The second lecture I found particularly illuminating was by Fu Youde, the most influential Chinese scholar of Jewish Studies. Professor Fu accomplished the rare feat of establishing a government recognized center of Jewish Studies at his home institution of Shandong University. Working with a pioneering scholar/activist named Avrum Erlich, Professor Fu has worked to make Shandong a flourishing center of Jewish knowledge, hosting annual seminars, publishing several volumes and educating a growing number of students and state officials on the merits of deepening China’s knowledge of the Jewish people. Professor Fu is one of many Chinese scholars who look to Confucianism to revamp contemporary Chinese society. In his lecture, entitled “Lessons from the Reforms in Judaism on Chinese Culture,” Professor Fu argued that Chinese traditional culture should learn from the reforms that have allowed Judaism to flourish in the modern age. It is a fascinating hypothesis, one that I once researched for a project analyzing how the ethical imperatives of Pirkei Avot and the Analects of Confucius have influenced their respective communities over history.

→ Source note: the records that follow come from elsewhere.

Relaxed structures: Cmcm CaSO4(010) on P4/mbm KAlF4(001)

1 cell of CaSO4(010) on 2 of KAlF4(001), with [001] along [110]; the film is strained by +1.4% and +1.1% in the plane and −0.4% along its normal. The learned potential PET-MAD placed the film on the substrate, for up to three pairs of terminations. DFT then relaxed up to 6 Å on each side of the interface, with the rest of the substrate held and the rest of the film rigid, and the same atoms of each slab alone.

The interface (12 Al, 12 Ca, 48 F, 12 K, 48 O and 12 S atoms), relaxed in r2SCAN+rVV10:
144
Lattice="4.9816 4.9816 0 -4.9816 4.9816 0 0 0 51.2" pbc="T T F"
K -0.01 2.484 6.788
K -0.01 7.466 6.788
F -2.5 2.501 7.442
F 2.482 2.501 7.442
F -0.022 4.974 7.442
F 4.96 4.974 7.442
F -0.959 1.542 9.213
Al 2.48 2.493 9.214
F 0.935 3.437 9.215
F -1.54 4.021 9.234
F 3.441 4.021 9.234
Al -0.011 4.981 9.214
Al 4.971 4.981 9.214
F -3.464 5.946 9.211
F 1.517 5.946 9.211
F -0.959 6.524 9.213
Al 2.48 7.474 9.214
F 0.935 8.418 9.215
F -0.003 0.007 10.986
F 2.476 2.484 10.986
F -0.003 4.989 10.986
F 2.476 7.465 10.986
K 0 2.491 12.296
K -2.491 4.982 12.296
K 2.491 4.982 12.296
K 0 7.472 12.296
F 0 0 13.59
F -2.491 2.491 13.59
F 2.491 2.491 13.59
F 0 4.982 13.59
Al 0 0 15.358
F -0.945 1.546 15.358
Al -2.491 2.491 15.358
Al 2.491 2.491 15.358
F 0.945 3.436 15.358
F -1.546 4.037 15.358
F 3.436 4.037 15.358
Al 0 4.982 15.358
F -3.436 5.926 15.358
F 1.546 5.926 15.358
F -0.945 6.527 15.358
F 0.945 8.417 15.358
F 0 0 17.126
F -2.491 2.491 17.126
F 2.491 2.491 17.126
F 0 4.982 17.126
K 0 2.491 18.42
K -2.491 4.982 18.42
K 2.491 4.982 18.42
K 0 7.472 18.42
F -0.042 5.114 19.735
F -2.363 7.425 19.733
F 2.39 7.464 19.731
F -0.003 9.867 19.729
F 0.951 3.443 21.29
F -0.971 1.522 21.37
F -1.547 4.017 21.427
F -3.458 5.928 21.434
Al 2.475 2.491 21.493
F 3.424 4.027 21.537
Al -0.002 4.967 21.495
Al 4.962 4.975 21.495
Al 2.483 7.455 21.497
F 1.534 5.917 21.551
F 0.962 8.435 21.594
F -0.993 6.481 21.669
F -0.043 0.092 23.263
F -2.394 2.457 23.265
F 2.322 2.545 23.255
F 0.044 4.808 23.258
K -2.491 4.994 23.73
K 2.487 4.986 24.013
O -1.67 4.147 26.189
O -3.399 5.88 26.175
Ca -0.044 2.524 26.879
S -2.539 5.017 26.988
O 1.605 4.157 27.094
O 3.288 5.872 27.095
O -3.392 4.172 27.885
S 2.444 5.016 27.945
O -1.692 5.866 27.886
Ca -0.049 7.509 28.258
O 1.591 5.853 28.845
O 3.292 4.184 28.854
O 0.796 1.688 29.136
O -0.898 3.368 29.135
S -0.051 2.528 30.007
Ca -2.542 5.018 29.994
O -0.921 6.707 30.326
O 0.82 8.31 30.326
O -0.884 1.685 30.9
O 0.782 3.371 30.9
Ca 2.441 5.018 31.16
S -0.051 7.508 31.217
O 0.75 6.621 32.077
O -0.851 8.395 32.078
O -1.743 4.133 32.232
O -3.339 5.904 32.23
Ca -0.05 2.528 33.08
S -2.542 5.02 33.101
O 1.561 4.224 33.403
O 3.32 5.811 33.403
O -3.423 4.226 33.982
O -1.66 5.814 33.981
S 2.441 5.018 34.287
Ca -0.048 7.51 34.305
O 3.241 4.131 35.156
O 1.64 5.905 35.157
O 0.747 1.642 35.31
O -0.849 3.414 35.309
S -0.051 2.529 36.18
Ca -2.541 5.019 36.158
O -0.93 6.715 36.481
O 0.83 8.301 36.481
O -0.932 1.735 37.06
O 0.831 3.323 37.06
Ca 2.442 5.019 37.383
S -0.05 7.509 37.365
O 0.75 6.621 38.234
O -0.851 8.395 38.235
O -1.743 4.133 38.389
O -3.339 5.904 38.387
Ca -0.05 2.53 39.295
S -2.542 5.019 39.251
O 1.611 4.171 39.562
O 3.273 5.863 39.562
O -3.414 4.216 40.141
O -1.67 5.823 40.141
S 2.442 5.017 40.447
Ca -0.049 7.509 40.516
O 3.289 4.179 41.322
O 1.594 5.855 41.322
O 0.802 1.69 41.587
O -0.9 3.365 41.585
Ca -2.54 5.019 42.209
S -0.05 2.528 42.49
O -0.9 6.661 42.668
O 0.805 8.353 42.669
O -0.897 1.669 43.329
O 0.795 3.389 43.33
Ca 2.443 5.02 43.505
S -0.049 7.508 43.577
O 0.816 6.635 44.376
O -0.918 8.383 44.371

The strained slab of Cmcm CaSO4(010) alone (12 Ca, 48 O and 12 S atoms), relaxed in r2SCAN+rVV10:
72
Lattice="4.9816 4.9816 0 -4.9816 4.9816 0 0 0 32" pbc="T T F"
O -1.683 4.146 6.858
O -3.417 5.894 6.862
Ca -0.057 2.531 7.727
S -2.549 5.019 7.657
O 1.585 4.162 7.903
O 3.278 5.88 7.902
O -3.4 4.173 8.565
O -1.694 5.864 8.564
S 2.433 5.021 8.742
Ca -0.057 7.511 9.025
O 3.285 4.183 9.645
O 1.582 5.858 9.647
O 0.79 1.69 9.91
O -0.906 3.365 9.909
Ca -2.548 5.02 10.719
S -0.058 2.528 10.784
O -0.93 6.707 11.093
O 0.812 8.317 11.093
O -0.889 1.683 11.669
O 0.773 3.375 11.669
Ca 2.433 5.022 11.937
S -0.059 7.512 11.983
O 0.742 6.624 12.844
O -0.859 8.398 12.845
O -1.752 4.136 12.998
O -3.348 5.907 12.997
Ca -0.059 2.531 13.847
S -2.55 5.023 13.868
O 1.552 4.228 14.169
O 3.312 5.814 14.169
O -3.431 4.229 14.748
O -1.668 5.817 14.748
S 2.432 5.021 15.053
Ca -0.057 7.513 15.072
O 3.233 4.134 15.922
O 1.632 5.908 15.923
O 0.739 1.645 16.077
O -0.857 3.417 16.075
S -0.059 2.532 16.946
Ca -2.549 5.022 16.925
O -0.938 6.718 17.248
O 0.821 8.304 17.247
O -0.94 1.738 17.827
O 0.822 3.326 17.826
Ca 2.434 5.022 18.15
S -0.058 7.512 18.132
O 0.742 6.624 19
O -0.859 8.398 19.001
O -1.752 4.136 19.155
O -3.348 5.907 19.154
S -2.55 5.022 20.017
Ca -0.058 2.533 20.062
O 1.603 4.174 20.328
O 3.265 5.866 20.329
O -3.422 4.22 20.907
O -1.678 5.826 20.907
S 2.433 5.02 21.214
Ca -0.057 7.512 21.282
O 3.281 4.182 22.088
O 1.586 5.858 22.089
O 0.793 1.693 22.353
O -0.909 3.368 22.351
Ca -2.548 5.022 22.975
S -0.058 2.531 23.256
O -0.909 6.664 23.434
O 0.797 8.356 23.435
O -0.905 1.672 24.096
O 0.786 3.392 24.096
Ca 2.434 5.023 24.272
S -0.058 7.511 24.343
O 0.808 6.638 25.142
O -0.926 8.386 25.138
Relaxed surfaces of IrGe (Pnma)

Miller indices refer to the conventional cell with roughly a = 5.6 Å, b = 3.5 Å, c = 6.3 Å. A slab's termination, or an adsorbate's site, needn't be the most stable one. Unless it was free, the lattice is the bulk crystal's, which may come from another functional.

A (211) slab (20 Ge and 20 Ir atoms), relaxed in r2SCAN:
40
Lattice="7.2298 0 0 3.6832 8.3497 0 0 0 23.7934" pbc="T T F"
Ge 6.476 0.434 7.392
Ge 6.38 8.307 7.648
Ir 4.389 6.781 7.68
Ge 6.513 5.37 7.758
Ir 2.194 2.477 7.948
Ir 6.571 2.827 8.045
Ir 8.486 6.991 7.977
Ge 2.718 4.912 8.061
Ge 4.372 2.579 9.033
Ir 8.006 4.754 9.711
Ir 4.812 4.893 9.706
Ir 5.975 0.737 9.89
Ge 8.028 2.198 9.914
Ge 4.53 7.594 9.945
Ir 2.859 0.796 9.999
Ge 8.172 7.151 10.411
Ge 2.789 4.893 11.187
Ge 6.31 4.514 11.6
Ir 4.326 2.834 11.657
Ir 6.147 7.117 11.839
Ir 10.223 7.264 11.954
Ir 8.36 3.198 12.137
Ge 6.376 1.518 12.194
Ge 2.668 1.139 12.607
Ge 8.198 7.23 13.382
Ir 2.597 5.236 13.794
Ge 4.61 6.788 13.848
Ge 4.659 3.834 13.879
Ir 6.711 5.295 13.904
Ir 0.645 1.139 14.087
Ir 4.68 1.278 14.083
Ge 8.314 3.453 14.76
Ge 2.739 1.12 15.732
Ir 6.115 3.205 15.748
Ir 3.262 3.555 15.845
Ir 7.883 7.39 15.817
Ge 6.173 0.661 16.035
Ge 2.76 6.075 16.145
Ir 4.751 7.601 16.113
Ge 6.21 5.598 16.402

A (101) slab (12 Ge and 12 Ir atoms), relaxed in r2SCAN:
24
Lattice="3.5806 0 0 0 8.3942 0 0 0 25.8589" pbc="T T F"
Ge 0.895 7.388 7.277
Ge 0.895 2.552 7.803
Ir 2.685 0.74 7.913
Ir 0.895 5.05 8.194
Ir 2.685 3.145 9.542
Ge 2.685 5.677 9.729
Ir 0.895 7.462 9.707
Ge 2.685 0.766 10.373
Ge 0.895 2.907 11.32
Ir 2.685 4.631 12.011
Ge 0.895 6.383 11.986
Ir 0.895 0.516 12.107
Ir 0.895 2.758 13.848
Ir 2.685 6.873 13.752
Ge 2.685 1.006 13.873
Ge 2.685 4.482 14.539
Ge 0.895 6.623 15.486
Ge 0.895 1.712 16.13
Ir 2.685 8.321 16.152
Ir 0.895 4.244 16.317
Ir 2.685 2.339 17.665
Ir 0.895 6.649 17.946
Ge 2.685 4.837 18.056
Ge 2.685 0.001 18.582

A (210) slab (20 Ge and 20 Ir atoms), relaxed in r2SCAN:
40
Lattice="6.2809 0 0 0 9.0717 0 0 0 24.7027" pbc="T T F"
Ge 3.79 0.705 7.244
Ge 5.632 5.241 7.244
Ir 5.011 2.828 7.576
Ir 4.41 7.363 7.576
Ge 0.625 1.796 8.604
Ir 1.195 4.291 8.622
Ge 2.516 6.332 8.604
Ir 1.945 8.827 8.622
Ge 3.548 3.586 9.307
Ge 5.873 8.122 9.307
Ir 4.446 1.044 9.686
Ir 4.976 5.58 9.686
Ir 1.862 2.407 10.697
Ir 1.279 6.942 10.697
Ge 0.511 4.491 10.981
Ge 2.629 9.027 10.981
Ge 5.842 1.742 11.543
Ge 3.58 6.278 11.543
Ir 4.477 3.789 11.766
Ir 4.945 8.324 11.766
Ir 1.336 0.747 12.936
Ir 1.804 5.283 12.936
Ge 2.701 2.794 13.159
Ge 0.439 7.33 13.159
Ge 3.652 0.045 13.722
Ge 5.77 4.581 13.722
Ir 5.002 2.129 14.005
Ir 4.419 6.665 14.005
Ir 1.305 3.492 15.016
Ir 1.835 8.028 15.016
Ge 0.408 0.949 15.395
Ge 2.733 5.485 15.395
Ir 4.336 0.245 16.081
Ge 3.765 2.74 16.098
Ir 5.086 4.781 16.081
Ge 5.656 7.275 16.098
Ir 1.871 1.708 17.127
Ir 1.269 6.244 17.127
Ge 0.649 3.831 17.459
Ge 2.491 8.367 17.459

A (311) slab (28 Ge and 28 Ir atoms), relaxed in r2SCAN:
56
Lattice="7.2298 0 0 1.9099 10.8673 0 0 0 25.762" pbc="T T F"
Ge 8.418 10.298 7.344
Ir 6.598 1.906 7.775
Ge 4.674 9.625 7.848
Ir 2.622 8.346 7.992
Ge 4.783 6.907 8.329
Ir 6.821 8.564 8.267
Ge 8.208 6.518 8.706
Ge 4.487 2.092 8.874
Ir 7.556 4.138 9.034
Ir 4.736 4.54 9.121
Ge 1.012 1.532 9.434
Ir 3.06 0.304 9.681
Ir 6.079 0.05 9.758
Ge 2.795 9.524 10.087
Ge 2.547 4.459 10.155
Ir 3.106 6.843 10.332
Ir 6.266 6.676 10.387
Ge 6.48 9.167 10.628
Ge 6.194 4.231 11.089
Ir 4.161 2.765 11.374
Ir 1.038 2.94 11.422
Ge 6.269 1.404 11.763
Ge 8.275 7.131 11.792
Ir 4.416 9.427 11.915
Ir 8.463 9.594 12.145
Ge 2.696 0.997 12.245
Ge 4.558 6.825 12.308
Ir 2.54 5.214 12.668
Ir 6.6 5.653 13.094
Ge 4.582 4.043 13.454
Ge 6.443 9.871 13.517
Ir 0.677 1.273 13.617
Ir 4.724 1.441 13.847
Ge 0.864 3.737 13.97
Ge 2.871 9.463 13.999
Ir 8.102 7.927 14.34
Ir 4.979 8.103 14.388
Ge 2.946 6.636 14.673
Ge 2.66 1.7 15.134
Ir 6.033 4.024 15.43
Ir 2.874 4.191 15.375
Ge 6.593 6.408 15.607
Ge 6.345 1.343 15.675
Ir 3.061 10.817 16.004
Ir 6.08 10.563 16.081
Ge 8.128 9.335 16.328
Ir 4.403 6.328 16.641
Ir 1.584 6.729 16.728
Ge 4.653 8.775 16.888
Ge 0.932 4.35 17.056
Ge 4.356 3.96 17.433
Ir 2.318 2.303 17.495
Ir 6.518 2.521 17.77
Ge 4.466 1.242 17.914
Ir 2.542 8.962 17.987
Ge 0.722 0.569 18.418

An additional highlight to the seminar came when the Israeli Ambassador hosted the Israeli scholars, Seth and myself for dinner at the Israeli Embassy in Beijing.

It was my first time entering the embassy and meeting the staff of an institution my friends have enjoyed proposing will be my future home. While I have my doubts that my professional goals will lead straight into the arms of the Israeli government, the dinner was another fascinating experience. The ambassador and his staff engaged in no holds barred debate with Seth and the Israeli professors, speculating on the threat of Iran and what is needed in China-Israel ties. The embassy staff were very friendly and supportive of my own plans and I intend to do my best to remain in touch with them on my return to Israel.

After a week of conversing with Israeli and Chinese scholars in Hebrew, Chinese, English and even a little Arabic, I prepared to wish China farewell. The trip had exposed me to a wide range of ideas and individuals active on China’s ties with the Jewish world. I also met a wonderful batch of Jewish expats, including an endlessly intriguing fellow named Sebastian Pablo who generously hosted me in his small Wudaokou apartment.

Most importantly, my week in China gave me a chance to viscerally appreciate what I will be taking a break from over the next two years. If not for the army, I would be preparing to settle in for the final year of my Masters degree at the Hopkins-Nanjing Institute in southeast China. I would be developing my knowledge of China’s language and society, while also engaging myself in furthering the development of China-Jewish ties. Instead my feet will be firmly planted in Israel. In combat boots. Running up hills. Dragging myself through the mud. Following through on a promise that now and forever will, I hope, remain basic to who I am.